Reputation: 181
I have a column with a timestamp from which I'm extracting the last day of each month using last_day()
, but the function gives me only the date part of the timestamp, and when I use to_timestamp()
within it, it zeroes out the time values which in this case are very relevant because that determines which values comes has higher precedence.
Is there a way to get the last day of the month of a timestamp in a timestamp format without losing the time values?
Currently, I have a regular SQL query using SparkSQL as follows:
spark.sql("SELECT DISTINCT max(col1) AS col1, \
col2, col3,\
max(col4) AS col4,\
last_day(col5_date) as col5_date\
FROM table \
GROUP BY col1, col2,\
col3, col4, col5").registerTempTable("table1")

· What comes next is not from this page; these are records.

First-principles data

Q: What does r2SCAN give for In4Al2P3SbAs2 (R3)?
A: The density is 4.666 g/cc, the nearest-neighbor distance averaged over all atoms is 2.526 Å, the lattice parameter a is 7.231 Å, the unit-cell edge length c is 20.69 Å, the mean interatomic distance between arsenic and its 4 nearest neighbouring atoms is 2.567 Å and the mean interatomic distance between antimony and its 4 nearest neighbouring atoms is 2.731 Å.

Q: What does r2SCAN+D3(BJ) give for a neutral vacant Zn site in mercury zinc oxide Hg2ZnO3 (Cmc21) (simulation box of 36 atoms) (remark: doubtful: the moment doesn't fit the electron count, so bands are partly filled on this k-mesh)?
A: The calculated E_LUMO − E_HOMO is 0.000 eV.

Q: What does r2SCAN give for H substituting for O (site 1 of 3) in Sr2MgMoO6 (P-1) (1 in 24) (remark: doubtful: the moment doesn't fit the electron count, so bands are partly filled on this k-mesh)?
A: The total magnetic moment per cell is 0.779 Bohr magnetons and the max. atomic spin moment m_s is 0.165 Bohr magnetons.

Task: estimate the r2SCAN result for a neutral Al-on-Y antisite defect in yttrium scandium aluminum nitride YSc2AlN4 (R-3m) (simulation box of 32 atoms).
Answer: avg. 1NN radial relaxation around the defect (+ outward, − inward) -0.114 Å and largest displacement of a host atom 0.114 Å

Calculated properties

We ran r²SCAN+rVV10 on triclinic iridium molybdenum telluride (IrMo5Te8) in P1 (spin-paired calculation) and found that its ΔHf is -0.31 eV/atom.
We ran DFT-r2SCAN on tetragonal scandium vanadium oxide (ScV6O8) in I-42m and found that its ΔHf is -2.51 eV/atom.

DFT results

amorphous InGaZnO<sub>4</sub>, O atom (neighbours Ga at 1.84 Å (which has 4 O), Ga at 1.89 Å (5 O), In at 2.14 Å (6 O)), defect-free, quenched sample 7, 1 eV broadening, energy scale calibrated to ZnO's measured peak
functional: r²SCAN with a full core hole
remark: such values missed their lab check; a learned potential made the glass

The above gives me the following result:
Col1 | col2 | col3 | col4 | col5 |
---|---|---|---|---|
val1 | val2 | val3 | val4 | 2022-11-30 |
And when I tried the to_timestamp
function on the Last_day()
function this is what I get:
Col1 | col2 | col3 | col4 | col5 |
---|---|---|---|---|
val1 | val2 | val3 | val4 | 2022-12-31 00:00:00 |
However, the data does have the time data in it, like this: 2022-10-28 12:32:...

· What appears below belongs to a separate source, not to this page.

First-principles data

Calculations on SnGeO4 [Cmmm] (+3% biaxial strain in the (001) plane, other dimensions held) with rigid-ion Morse (force field) yield a min. optical phonon freq. at Γ (imag. as negative) of 151.2 cm⁻¹.

With DFT (PBE), we obtain for In₇P₆As [Imm2] (-1% uniaxial strain parallel to [001]) an elastic strain energy of 0.495 meV/atom and a σ_uniaxial (tensile > 0) of -0.556 GPa.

. Is there any way I can preserve the time in the timestamp when retrieving the last day of the month?
Upvotes: 0
Views: 505
Reputation: 31540
Method-1:
Try with make_timestamp()
function and pass year+month+date+hours+minutes+secs
to the function.
Explanation:
make_timestamp(year(last_day(ts)), -- get year from last_day()
month(last_day(ts)),-- get month from last_day()

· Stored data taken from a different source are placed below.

Calculated properties

Q: What does BLYP give for HfVGa (space group Imma)?
A: The mean density of states in a window of roughly ±0.2 eV centred on E$_{F}$ is 0.940 states/eV per atom.

Task: estimate the HSE result for VSnO4 (space group I41md).
Answer: net magnetic moment μ 0.17 Bohr magnetons per atom

Q: What does GGA-PBEsol give for ordered Cd$_{0.75}$Zn$_{0.25}$S$_{0.25}$Te$_{0.75}$ (space group R3m) (+3% biaxial strain in the (11-20) plane)?
A: The strain energy is 13.11 meV per atom and the average in-plane stress (tensile positive) is 2.286 GPa.

Q: What does rVV10 give for Bi2OTe2 (space group C2/m)?
A: The V/N is 30.3 Å³ per atom.

Q: What does GGA-PBEsol give for RhIr4Al5 (space group P4/mmm) (remark: without LO-TO splitting)?
A: The maximum zone-center phonon frequency (no LO-TO splitting) is 445 cm⁻¹.

Task: estimate the PBEsol+DMFT result for Sc$_{3}$CoIn$_{2}$ (space group P4/mmm) (-2.4% biaxial strain in the (110) plane).
Answer: highest long-lived on-site d-electron moment in the paramagnetic (PM) phase 0.491 Bohr magnetons, maximum equal-time d-shell moment 1.480 Bohr magnetons and mass enhancement factor 1.310

Task: estimate the mBEEF result for ScHfIrAg (space group F$\bar{4}$3m) (on the lattice of ScHfIrRh).
Answer: mean density of states in a window of roughly ±0.2 eV centred on E$_{F}$ 0.654 states/eV per atom and avg. Fermi velocity v$_{F}$ 4.281 10⁵ m/s

Task: estimate the GGA-PBEsol result for TaS (space group P63/mmc).
Answer: V/N 15.0 Å³ per atom

Q: What does r2SCAN+rVV10 give for BaAl$_{2}$AuZn (space group I4mm)?
A: The formation energy from the elements is -0.47 eV per atom.

Task: estimate the r²SCAN result for ordered GaSbTe$_{0.5}$S$_{1.5}$Se (space group P1) (remark: doubtful).
Answer: directionally averaged hole effective mass (harmonic mean) 0.694 m_e

Task: estimate the PET-OMAD-S (machine-learned potential) result for ordered WNbSi$_{1.5}$Ge$_{0.5}$ (space group Pm).
Answer: arithmetic mean of the Voigt and Reuss shear moduli 51.59 GPa, E$_{VRH}$ 141.1 GPa, VRH Poisson's ratio 0.367, polycrystalline longitudinal sound velocity 5.093 km s⁻¹, polycrystalline shear wave velocity 2.331 km s⁻¹ and Debye temperature from elastic constants 313.5 K

Q: What does GGA-PBEsol give for TiNbZn$_{2}$ (space group P4/mmm) (-1% uniaxial strain along [100])?
A: The V/N is 15.1 Å³ per atom.

Q: What does HSE06+BSE give for ZrGeO$_{4}$ (space group Cmmm) (+1.5% biaxial strain in the (001) plane)?
A: The refractive index at λ = 589 nm from the Bethe–Salpeter equation is 2.148.

Task: estimate the HSE result for SrVNO$_{2}$ (space group Ima2) (on the lattice of SrNbNO2).
Answer: minimum optical phonon frequency ω$_{min}$ at the Γ point (imaginary modes negative) -237.2 cm⁻¹

Task: estimate the HISS result for Hf$_{3}$VP$_{4}$ (space group P3m1).
Answer: mean density of states in a window of roughly ±0.2 eV centred on E$_{F}$ 0.247 states/eV per atom and spin polarization P close to the Fermi level -18.14 %

Q: What does HISS give for LiZnH$_{3}$ (space group R$\bar{3}$c)?
A: The m$_{e}$* is 0.42 m_e.

Q: What does GGA-PBEsol give for NiTa7 (space group P4/mmm)?
A: The minimum optical phonon frequency ω$_{min}$ at the Γ point (imaginary modes negative) is 100.3 cm⁻¹.

Q: What does HSE give for Ta$_{2}$Pd (space group Fmmm)?
A: The compression modulus is 212 GPa.

Task: estimate the GGA-PBEsol result for CdZn3W4Se16 (space group P2).
Answer: mass per unit volume 7.100 g/cc, average nearest-neighbor distance 2.434 Å, cell parameter a 8.305 Å, unit-cell parameter b 7.647 Å, unit-cell parameter c 8.522 Å and conventional-cell β 94.36 deg

Q: What does HSE give for CsZnAlF$_{6}$ (space group P312)?
A: The computed bandgap is 7.82 eV.

Task: estimate the r²SCAN result for AgCuTl$_{2}$S$_{4}$ (space group I$\bar{4}$2m) (+2.4% biaxial strain in the (001) plane).
Answer: out-of-plane strain normal to (001) -3.731 %

Task: estimate the PET-OMAD-S (machine-learned potential) result for ordered In$_{0.75}$Al$_{0.25}$Bi (space group R3m).
Answer: V/N 36.4 Å³ per atom

Q: What does GFN1-xTB (tight binding) give for InSn7 (space group I-42m)?
A: The minimum optical phonon frequency ω$_{min}$ at the Γ point (imaginary modes negative) is -62.89 cm⁻¹.

Q: What does WC give for B$_{3}$N$_{2}$As (space group I$\bar{4}$m2) (+1.5% uniaxial strain along [110])?
A: The computed lowest direct bandgap is 0.966 eV.

Task: estimate the HSE result for AgAl$_{2}$Te$_{3}$I (space group Cm) (remark: doubtful: it includes the strain energy of another functional's geometry).
Answer: formation energy from the elements -0.58 eV per atom

Q: What does PET-MAD-S 1.6+D3(BJ) (machine-learned potential) give for ordered SrS$_{0.25}$Se$_{0.75}$ (space group Pmmm) (remark: without LO-TO splitting)?
A: The maximum zone-center phonon frequency (no LO-TO splitting) is 219 cm⁻¹.

Q: What does r2SCAN+rVV10 give for HgPt$_{3}$Al$_{8}$ (space group Pm$\bar{3}$m)?
A: The V/N is 17.7 Å³ per atom.

Q: What does r²SCAN give for FeIn$_{2}$Si (space group P6$_{3}$/mmc) (remark: doubtful: it relaxed to a cell whose proportions differ from the given one's by over 8%; without LO-TO splitting)?
A: The maximum zone-center phonon frequency (no LO-TO splitting) is 354 cm⁻¹.

Measurements on Sc2Ge2O7 (C2/m) find a refractive index of 1.847.
Task: estimate the r²SCAN result for thortveitite-type Sc$_{2}$Ge$_{2}$O$_{7}$.
Answer: minimum optical phonon frequency ω$_{min}$ at the Γ point (imaginary modes negative) 32.05 cm⁻¹, average high-frequency dielectric constant 3.576 and mean long-wavelength refractive index 1.891

Q: What does PET-OMat-S (machine-learned potential) give for Zr$_{2}$NbNi$_{2}$ (space group Immm)?
A: The compression modulus is 135 GPa.

Q: What does DFT-LDA give for SnSi$_{5}$ (space group I$\bar{4}$m2) (remark: doubtful: it includes the strain energy of another functional's geometry)?
A: The formation energy from the elements is 0.09 eV per atom.

Experimentally, MgCu2SiSe4 (Pmn21) has a volume of 21.98 Å³/atom (293 K, diffraction).
Q: What does GGA-PBEsol give for MgCu2SiSe4 (space group Pmn21)?
A: The V/N is 21.6 Å³ per atom.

day(last_day(ts)),-- get day from last_day()
hour(ts),-- get hour from timestamp column
minute(ts),-- get minute from timestamp column
second(ts))-- get second from timestamp column
Example:
with cte as (
select current_timestamp() as ts
) select *,make_timestamp(year(last_day(ts)),month(last_day(ts)),day(last_day(ts)),hour(ts),minute(ts),second(ts)) as col5 from cte
#ts col5
#2023-05-19T22:12:26.027+0000 2023-05-31T22:12:26.000+0000
Method-2:
With using combination of to_timestamp + last_day + date_format
functions we are going to get the HH:mm:ss from the timestamp and add it to last_day()
function.
with cte as (
select current_timestamp() as ts
) select *,to_timestamp(concat_ws(" ",last_day(ts),date_format(ts,"HH:mm:ss"))) as col5 from cte
#ts col5
#2023-05-19T22:18:08.710+0000 2023-05-31T22:18:08.000+0000
Upvotes: 1